The main advantage of option 2 is that there is almost no burden placed on shader authors (beyond requesting the new style of execution). Their code works how they expect across different devices. The main disadvantage is that drivers must be cautious to preserve the information implicitly encoded in the SPIR-V control flow graph throughout internal transformations in order to guarantee the expected divergence and reconvergence. Option 2 is a clear win for shader authors and the difficulty for implementations is expected to be manageable.

Proposal

SPV_KHR_maximal_reconvergence

This extension exposes the ability to use the SPIR-V extension, which provides extra guarantees surrounding divergence and reconvergence.

The extension introduces the idea of a tangle, which is the set of invocations that execute a specific dynamic instruction instance and provides a set of rules to reason about which invocations are included in each tangle.

The rules are designed to match shader author intuition of divergence and reconvergence in an HLL. That is, divergence and reconvergence information is inferred directly from the control flow graph of the SPIR-V module.

Examples

uint myMaterialIndex = ...;
for (;;) {
  uint materialIndex = subgroupBroadcastFirst(myMaterialIndex);
  if (myMaterialIndex == materialIndex) {
    // Vulkan specification requires uniform access to the resource.
    vec4 diffuse = texture(diffuseSamplers[materialIndex], uv);

    // ...

    break;
  }
}

In the above example, the shader author relies on invocations executing different loop iterations being diverged from each other; however, SPIR-V does not guarantee this to be the case. Without maximal reconvergence, an implementation may interleave invocations among different iterations of the loop, inadvertently breaking the uniform access. Another potential problem is that implementations may treat the resource access as occurring outside the loop altogether depending on how the compiler analyzes the program. With maximal reconvergence, invocations are executing different loop iterations are never in the same tangle and the break block is always considered to be inside the loop. With those restrictions, this example behaves as the shader author expects.
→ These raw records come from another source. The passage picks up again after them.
DFT results

ZrSSe, ultrathin sheet / hybrid DFT (HSE06) / ionisation energy 6.5 eV
ordered AlSe₀.₅S₀.₅, ultrathin sheet / DFT (r2SCAN) / ionisation energy 6.2 eV
TiSnS4, sheet, +1.2% biaxial strain in its plane / DFT (PBEsol) / ionisation energy 6.4 eV
SnSSe, ultrathin sheet / DFT (PBE) (remark: doubtful) / ionisation energy 6.4 eV
SnS2, sheet / DFT (LDA) / ionisation energy 6.9 eV
molybdenum diselenide, ultrathin sheet, biaxial in-plane strain ε = +2.25% / DFT (r2SCAN) / ionisation energy 5.6 eV
ordered Sn₀.₅Ge₀.₅Se₂, ultrathin sheet / DFT (PBE) / ionisation energy 5.7 eV
As2Te3, sheet / DFT (PBEsol) / ionisation energy 4.7 eV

First-principles data

[r²SCAN] SrInVF6 (P312): hole mass (harmonic mean over directions) = 3.026 m_e, largest spin moment on one atom = 1.856 μB
[PBEsol] Rb3KZn2Pb2 (Pm), -0.75% (001) biaxial strain (remark: doubtful: the gap is so narrow that the bands may be inverted): hole mass (harmonic mean over directions) = 0.980 m_e
[r²SCAN] CdZn4S2Se3 (R3m), +1.2% (0001) biaxial strain: hole mass (harmonic mean over directions) = 0.322 m_e, energy relative to the unstrained cell = 2.388 meV/atom, mean in-plane stress, positive in tension = 1.498 GPa
[r2SCAN+rVV10] C3H9ClSi (P2_1/m), pressurized to 1.5 GPa (remark: doubtful): hole mass (harmonic mean over directions) = 1.611 m_e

Simulation summary

## splitting of Ti(NH₂)Br₄* into TiBr₄* + NH₂* on the mixed nitrogen/titanium-terminated TiN(100) surface
optB88-vdW//rev-vdW-DF2 results
remark: this method puts whole depositions too far uphill
energy change of the surface reaction, each species adsorbed on its own: -0.06 eV

## the gas-phase reaction TaCl4Br → TaCl4 + Br
PBE0-D3(BJ) results
bond dissociation energy at 298 K (as an enthalpy): 284.2 kJ/mol
reaction entropy at a temperature of 298 K and a pressure of 1 bar: 139 J/(mol K)

## α-cristobalite SiO₂(101) surface with 4.9 single silanols/nm², etch step (*O)3Si(CF3) + HF(g) → (*O)2SiF(CF3) + *OH (HF breaking the Si-O back bond), 1.63 nm² slab model
transition-state theory on r2SCAN+rVV10 results
remark: this method missed its lab check on barriers
log10 of the forward rate per vacant site (s⁻¹) from the gas at a reactant partial pressure of 1 Torr and 25 °C: -12.0
log10 of the forward rate per vacant site (s⁻¹) from the gas at a reactant partial pressure of 1 Torr and 250 °C: -5.9
log10 of the forward rate per vacant site (s⁻¹) from the gas at a reactant partial pressure of 1 Torr and 600 °C: -2.5
log10(k/s⁻¹) for barrier crossing from the adsorbed state at 25 °C: -10.3
log10(k/s⁻¹) for barrier crossing from the adsorbed state at 250 °C: -0.7
log10(k/s⁻¹) for barrier crossing from the adsorbed state at 600 °C: 4.4

## unsupported 12-cation-layer HfO₂ (110) slab cleaved from the cubic Fm-3m phase, uncovered surfaces, symmetry kept fixed
one-shot HSE06 on r2SCAN+rVV10 orbitals and geometries results
remark: not checked against measurements
E_rel of the parent crystal (reference: bulk monoclinic P21/c): 238.1 meV per cation

## 4H-silicon carbide (P6₃mc), H interstitial next to a B substitutional on C (Hᵢ–B_C), most stable geometry for each charge state
DFT-HSE06 results
remark: not checked against measurements
relaxation volume in charge state 0: 6.2 Å³
strain derivative of the formation energy in charge state 0 under tensile biaxial strain in the (001) plane: -155 meV/%
strain derivative of the defect formation energy for uniaxial stress along [100] (tensile strain positive), charge state 0, minimum over defect orientations: -81 meV/%
rate of change of the formation energy with uniaxial-stress tensile strain along [100], q = 0, highest value over orientations: -52 meV/%

## cobalt aluminide (CoAl) (Pm3̄m), freestanding nanowire (growth direction [110], diameter 0.93 nm), 24-atom Al₁₂Co₁₂ repeat unit
RPBE on rescaled PBEsol geometries results
electronic density of states at the Fermi energy, N(EF): 0.764 states/(eV atom)

## CuAl (C2/m), Ti on Al's site, the 4i Al site whose nearest neighbor is Cu at 2.50 Å, cell with β = 125°
DFT-PBEsol results
remark: not checked against measurements
E_f − E_f,min for Ti sites, Cu-rich limit bounded by zero native defect formation energy: 0.17 eV
E_f − E_f,min for Ti sites, Al-rich limit bounded by zero native defect formation energy: 0.73 eV
ΔEf relative to the most stable Ti site (midpoint chemical potentials): 0.26 eV

## amorphous oxide with a metal composition of In:Ga:Zn = 1:4:1, Ga atom (bonded to 5 O; 3.51 Å from the defect) at interstitial H (charge -1; as a hydroxyl; nearest metals Ga at 2.6 Å, In at 2.7 Å, In at 2.8 Å, In at 2.9 Å and Zn at 2.9 Å)
DFT-r2SCAN results
remark: such values missed their lab check; a learned potential made the glass; metals trap two of the electrons, and in HSE06 such forms are almost never as stable as charge +1; includes a lasting rearrangement of the glass; the sign means little, as η is near 1
C_Q (e²qQ/h) of ⁷¹Ga: -15.1 MHz
quadrupolar asymmetry parameter ηQ: 0.95

## amorphous oxide with a metal composition of In:Ga:Zn = 3:1:1, Ga atom (bonded to 4 O at 1.81 to 1.87 Å) (the higher in coupling of 2 such), no defects, quench #3
HSE06 on r2SCAN geometries results
remark: such values missed their lab check; a learned potential made the glass
C_Q (e²qQ/h) of ⁷¹Ga: 13.2 MHz

## tungsten (W) (Im3̄m), [111] compression with full transverse and shear relaxation
RPBE results
remark: past the first instability in r2SCAN
true stress in compression at 18% strain: 161.0 GPa
true stress in compression at 20% strain: 193.3 GPa
true stress in compression at 22% strain: 233.6 GPa
true stress in compression at 24% strain: 285.2 GPa
true stress in compression at 26% strain: 348.5 GPa
true stress in compression at 28% strain: 422.6 GPa

## gaseous InHI⁻, singlet, anion of: hydridoiodoindium
ωB97X-D3(BJ) results
q_Hirshfeld(In): -0.18 e
q_Hirshfeld(H): -0.28 e
q_Hirshfeld(I): -0.54 e

## amorphous In-Ga-Zn oxide (In:Ga:Zn = 2:1:1), O atom (bonded to 2 In and 1 Zn; 2.77 Å from the defect) at an O vacancy (charge 0; the missing O was bonded to 3 In and 1 Zn; nearest metals Zn at 1.8 Å, In at 1.9 Å, In at 2.1 Å, In at 2.2 Å and In at 3.6 Å)
LAK on r2SCAN geometries results
remark: such values missed their lab check; a learned potential made the glass; includes a lasting rearrangement of the glass; the sign means little, as η is near 1
nuclear quadrupole coupling constant C_Q of ¹⁷O: -2.32 MHz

compound  space group  method  mean distance from Cs to its 4 nearest neighbours [Å]
orthorhombic CsKTlTaSe₄  I222  HSE06  3.645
* SrCuAuP [P4/nmm]: r2SCAN permittivity at 633 nm (ε1) -1.1, permittivity at 633 nm (ε2) 7.7
* Sc3Zr2TaN6 [C2/m]: r2SCAN interband ε2 (3 eV) 1.8, interband ε2 (5 eV) 5.1
* Sc3Sb2O2 [C2/m]: r2SCAN volume 19.5 Å³ per atom
* CaY2InN [P4/mmm]: r2SCAN electrons per atom (filled shells, Y 4d) 1.8, band centre from the Fermi level (filled shells, Y 4d) -2.04 eV, electrons per atom (filled shells, In 5s) 1.2, band centre from the Fermi level (filled shells, In 5s) -5.43 eV, electrons per atom (filled shells, In 5p) 3.0, band centre from the Fermi level (filled shells, In 5p) -1.19 eV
Computed values

Q: What does r²SCAN give for orthorhombic Li2MgCl4 (#65)?
A: The average volume per atom is 19.2 Å³/atom.

Task: estimate the r²SCAN result for hexagonal Mo4NiGaC2 (#187).
Answer: average volume per atom 12.9 Å³/atom

Q: What does PET-OMAD-S (machine-learned potential) give for WTi2Si2C5 (R3m) (at 10 GPa)?
A: The average volume per atom is 11.3 Å³/atom.

Task: estimate the PBEsol result for cubic WSi (#198) (+1.5% axial strain in the [111] direction).
Answer: average volume per atom 14.4 Å³/atom

Q: What does OFR2 give for tetragonal SrLa2S2F4 (#139)?
A: The average volume per atom is 17.6 Å³/atom.

Task: estimate the MACE-MPA-0 (machine-learned potential) result for orthorhombic RhPd3 (#59).
Answer: average volume per atom 15.2 Å³/atom

Q: What does rVV10 give for triclinic C10H6N2O4 (#2) (under 1.5 GPa pressure)?
A: The average volume per atom is 9.1 Å³/atom.
Experimentally, C10H6N2O4 (P-1) at ambient pressure has a volume of 10.78 Å³/atom (diffraction).

Task: estimate the r²SCAN result for orthorhombic Ag2SbGaTe4 (#42).
Answer: average volume per atom 32.5 Å³/atom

DFT results

Ba$_2$MnO$_8$P$_2$ in C2/m, +0.8% isotropic strain within the (001) plane / DFT-r2SCAN / m$_e$*: 1.24 m_0
CS$_2$ (carbon disulfide) in Pbcn, at p = 0.5 GPa / EV93 (remark: doubtful) / m$_e$*: 1.58 m_0
Mg5BeNiSe8 in Immm / TASK / m$_e$*: 0.49 m_0
ordered GaSe$_{0.5}$S$_{0.5}$ in R3m / r²SCAN+D3(BJ) / m$_e$*: 0.40 m_0
ordered Hf$_{0.25}$Zr$_{0.75}$O$_2$ in P$\bar{4}$m2 / mBJ / m$_e$*: 1.17 m_0
sphalerite zinc telluride / DFT-HSE06 / m$_e$*: 0.11 m_0 [experiment: electron mass 0.124 m_e (conduction band edge)]
ordered W$_{0.5}$Mo$_{0.5}$S$_{1.5}$Se$_{0.5}$, isolated sheet, uniaxial ΔL/L$_0$ = +2% along the in-plane direction orthogonal to a shortest lattice vector / DFT-PBEsol / m$_e$*: 0.40 m_0
O$_5$SnW in C2 / DFT-r2SCAN / m$_e$*: 1.30 m_0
{"compound": "Zn2CdO3", "space_group": "Cmc21", "system": "+3% biaxial strain in the (001) plane", "method": "DFT (PBE)", "cell parameter a [Å]": 10.54, "unit cell dimension b [Å]": 6.079, "c-axis lattice parameter [Å]": 5.229, "volumetric mass density [g/cm^3]": 5.772, "average nearest-neighbor distance [Å]": 2.056, "shortest center-to-vertex distance in the O coordination polyhedron [Å]": 2.014}
{"compound": "Hf2ZrSiO8", "space_group": "Cm", "method": "DFT (PBE)", "average volume per atom [Å³ per atom]": 13.0}
{"compound": "HfTi2VO8", "space_group": "Cmmm, orthorhombic", "system": "+1.6% isotropic strain within the (010) plane", "method": "PET-OMat-S (machine-learned potential)", "ΔE vs. the undeformed cell [meV/atom]": 9.588, "mean in-plane stress (negative in compression) [GPa]": 8.329}
{"compound": "Lu2MnCrC4", "space_group": "Pmmn", "method": "DFT (PBE)", "formation enthalpy [eV/atom]": -0.26}
{"compound": "Li2TaNbS6", "space_group": "R3, rhombohedral", "system": "+2% isotropic strain within the (0001) plane", "method": "HSE06@PBE", "computed Eg [eV]": 1.85}
{"compound": "CdCu2O3", "space_group": "P3m1, trigonal", "method": "RPBE", "average DOS within approximately ±0.2 eV of the Fermi level [states/eV per atom]": 0.788, "electron spin polarization in an energy window around EF [%]": -42.92, "largest local spin magnetic moment μ_spin [Bohr magnetons]": 0.508}
{"compound": "C7Si5", "space_group": "P3m1, trigonal", "method": "SevenNet-l3i5 (machine-learned potential)", "minimum optical phonon frequency ω_min at the Γ point (imaginary modes negative) [cm⁻¹]": -40.96}
{"compound": "PbLaScO4", "space_group": "I4mm", "system": "+3% uniaxial strain along [001]", "method": "SevenNet-0 (machine-learned potential)", "ΔE vs. the undeformed cell [meV/atom]": 0.984, "uniaxial stress (tension positive) [GPa]": 0.717}
{"compound": "CaMnSn", "space_group": "P4/nmm", "method": "DFT (LDA)", "remark": "not the ground state", "average DOS within approximately ±0.2 eV of the Fermi level [states/eV per atom]": 0.803, "electron spin polarization in an energy window around EF [%]": -24.64, "largest local spin magnetic moment μ_spin [Bohr magnetons]": 3.861}
{"compound": "NiSb2Te4", "system": "sheet, +3% biaxial strain in its plane", "method": "DFT (PBE)", "work function φ [eV]": 4.39}
{"compound": "Fe2Co4InAl", "space_group": "R-3m, rhombohedral", "system": "+2.4% isotropic strain within the (0001) plane", "method": "DFT (LDA)", "largest local spin magnetic moment μ_spin [Bohr magnetons]": 2.892}
{"compound": "Sc3In2N5", "space_group": "Immm, orthorhombic", "method": "DFT (PBE)", "average volume per atom [Å³ per atom]": 12.2}
{"compound": "ZrTiN2", "space_group": "P4/mmm", "method": "DFT (PBEsol)", "average DOS within approximately ±0.2 eV of the Fermi level [states/eV per atom]": 0.404, "mean magnitude of the group velocity on the Fermi surface [10⁵ m/s]": 7.516, "energy relative to the C2/m phase [meV/atom]": 20.87}
{"compound": "WHfSe2Te2", "space_group": "P-6m2, hexagonal", "method": "DFT (LDA)", "average DOS within approximately ±0.2 eV of the Fermi level [states/eV per atom]": 0.639}
{"compound": "Bi2BrICl4", "system": "two-dimensional (2D) nanosheet, in-plane εxx = εyy = +1.5%", "method": "HSE06@PBE", "computed minimum direct energy gap [eV]": 3.908}
{"compound": "Ni5Au3", "space_group": "I4/mmm", "method": "EAM (force field)", "bulk modulus K [GPa]": 134}
{"compound": "HfZrSnSe6", "system": "two-dimensional (2D) nanosheet, in-plane εxx = εyy = +1.5%", "method": "DFT (PBEsol)", "valence band maximum below the vacuum level [eV]": 5.87}
{"compound": "InGaPAs", "space_group": "P3m1", "method": "GW (G0W0 from PBE)", "computed minimum direct energy gap [eV]": 0.815}
{"compound": "Ti2NbCo4Al5", "space_group": "Pm, monoclinic", "method": "DFT (PBEsol)", "average volume per atom [Å³ per atom]": 13.4}
{"compound": "ZrSiS", "space_group": "P4/nmm, tetragonal", "system": "-1.2% isotropic strain within the (001) plane", "method": "MACE-MPA-0+D3(BJ) (machine-learned potential)", "average volume per atom [Å³ per atom]": 16.0, "measured": "unstrained ZrSiS (P4/nmm): volume = 16.86 Å³/atom (diffraction)"}
{"compound": "HfSi2N4", "space_group": "Pm", "system": "-2% uniaxial strain along [010]", "method": "GFN1-xTB (tight binding)", "average volume per atom [Å³ per atom]": 12.5}
{"compound": "ScInGa2N4", "space_group": "Pm, monoclinic", "system": "uniaxially strained by +4.5% along [100]", "method": "GW (G0W0 from PBE)", "computed minimum direct energy gap [eV]": 1.931}
{"compound": "CuCdO2", "space_group": "P3m1, trigonal", "method": "DFT (LDA)", "average volume per atom [Å³ per atom]": 12.9}
{"compound": "hexagonal diamond Si", "system": "uniaxially strained by +2.4% along [0001], zero transverse strain", "method": "hybrid DFT (HSE06)", "computed minimum direct energy gap [eV]": 1.900, "measured": "unstrained Si (phase not stated): smallest direct gap = 3.4 eV (4 K)"}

Computed values

Calculations on the (10-10) surface of NiPd (space group P-3m1) (9.3 Å film) with PBE yield a mean nearest-neighbour distance of 2.494 Å, a separation of the film's two opposite outermost atomic planes of 7.862 Å and a shortest interatomic distance d_min of 2.406 Å.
DFT results

compound, symmetry, method, remark, result, experiment
tetragonal TiNbMn2, P4/mmm, DFT (PBEsol), -, density of states within about 0.2 eV of the Fermi level 0.764 states/eV per atom; mean Fermi velocity 3.733 10⁵ m/s; spin polarisation near the Fermi level -8.04 %; shear modulus (Hill average) 85.67 GPa; Young's modulus (Hill average) 226.8 GPa; elastic constant C11 402.9 GPa, -
rhombohedral CuGe4SSe4, R3m, PET-OMat-S (machine-learned potential), -, volume 23 Å³/atom, -
monoclinic CoNi2Si3P6, C2, DFT (PBEsol), -, density of states within about 0.4 eV of the Fermi level 0.443 states/eV per atom; shear modulus (Hill average) 38.97 GPa; Young's modulus (Hill average) 105.4 GPa; highest zone-centre vibration of the computed cell 520.6 cm⁻¹; energy of mixing from NiSiP2 and CoSiP2 in the P-4m2 structure 1.707 meV/atom; Poisson's ratio (Hill average) 0.352, -
Ta2Nb2Ru, I4/mmm, HSE06 hybrid DFT, -, volume 17 Å³/atom, -
Ti2W2N3, I4/mmm, r2SCAN meta-GGA, -, resistivity at 300 K 22 μΩ cm, -
NiAs-type MgSe, -, PBEsol+D4, -, lowest optical phonon at the zone centre (negative if imaginary) 129.2 cm⁻¹; mean electronic relative permittivity 6.746; long-wavelength refractive index (mean over directions) 2.597; birefringence (extraordinary less ordinary index) 0.003, "MgSe (phase not stated): refractive index = 2.48 (at 589 nm); MgSe (rock-salt, Fm-3m): electronic permittivity = 5.95"
cubic Sc5AgSe8, F-43m, SCAN+rVV10, -, volume 25 Å³/atom, -
hexagonal NbTiGe, P-62m, MACE-MPA-0 (machine-learned potential), without LO-TO splitting, highest zone-center phonon 314 cm-1, -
First-principles data

MACE-MPA-0 (machine-learned potential) predicts that Ge substituting for As (next to 3 Hf and 3 Y) in Y5Hf3As8 [R-3m] (1 in 16) has a substitution energy E<sub>sub</sub> of 1.0 eV.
Calculated properties

Calculations on Mo2Nb2RhTa (I4mm, no. 107) (external pressure of 12 GPa) with r²SCAN+SOC yield a volume of 15.7 Å³/atom.
Calculations on CsHO (Cmc21, no. 36) with LDA (remark: without LO-TO splitting) yield a top optical phonon of 2887 cm-1.
With EAM (force field), we obtain for Zr4Ta4AgAu3 (I4mm) (remark: doubtful: it relaxed to a cell whose proportions differ from the given one's by over 8%) a bulk modulus of 140 GPa.
With r²SCAN+rVV10, we obtain for BrCl5K2Mn (I4mm, no. 107) (remark: doubtful) a hole mass (harmonic mean over directions) of 1.101 m_e.
With r²SCAN+rVV10, we obtain for 1T-Se2Sn (+4.5% uniaxial deformation along [11-20]) an energy relative to the unstrained cell of 14.39 meV/atom and a uniaxial stress, positive in tension of 3.721 GPa.
Calculations on Cd2O8Zr3 (C2/m, no. 12) with r²SCAN yield a mean distance from the Cd site to its 6 nearest neighbours of 2.444 Å.
Calculations on ScRhPt2 (P4/mmm) (on the lattice of ScRhAu2) with TPSS yield a density of states within about 0.2 eV of the Fermi level of 0.944 states/eV per atom and a mean Fermi velocity of 3.880 10⁵ m/s.
With GGA-PBEsol, we obtain for Ga5N4P (Imm2, no. 44) a lowest optical phonon at the zone centre (negative if imaginary) of 99.94 cm⁻¹.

// Free should be initialized to 0.
layout(set=0, binding=0) buffer BUFFER { uint free; uint data[]; } b;
void main() {
  bool needs_space = false;
  ...
  if (needs_space) {
    // gl_SubgroupSize may be larger than the actual subgroup size so
    // calculate the actual subgroup size.
    uvec4 mask = subgroupBallot(needs_space);
    uint size = subgroupBallotBitCount(mask);
    uint base = 0;
    if (subgroupElect()) {
      // "free" tracks the next free slot for writes.
      // The first invocation in the subgroup allocates space
      // for each invocation in the subgroup that requires it.
      base = atomicAdd(b.free, size);
    }

    // Broadcast the base index to other invocations in the subgroup.
    base = subgroupBroadcastFirst(base);
    // Calculate the offset from "base" for each invocation.
    uint offset = subgroupBallotExclusiveBitCount(mask);

    // Write the data in the allocated slot for each invocation that
    // requested space.
    b.data[base + offset] = ...;
  }
  ...
}

This example is borrowed from the guide for VK_KHR_shader_subgroup_uniform_control flow. Even with subgroup uniform control flow the rewritten example had a caveat that the code could only be executed from subgroup uniform control flow. With maximal reconvergence, the unaltered version of code (as listed above) can be used directly to perform atomic compaction. The extra subgroup operations required by subgroup uniform control flow are no longer required. Maximal reconvergence guarantees that the election, broadcast and bit count all operate on the same tangle.

Issues

RESOLVED: Can a single behavior be provided for switch statements?

Unfortunately, maximal reconvergence cannot guarantee a single behavior for switch statements. There are too many different implementations for a switch statement, restricting the divergence and reconvergence behavior would have serious negative performance impacts on some implementations. Instead, shader authors should avoid switch statements in favor of if/else statements if they require guarantees about divergence and reconvergence.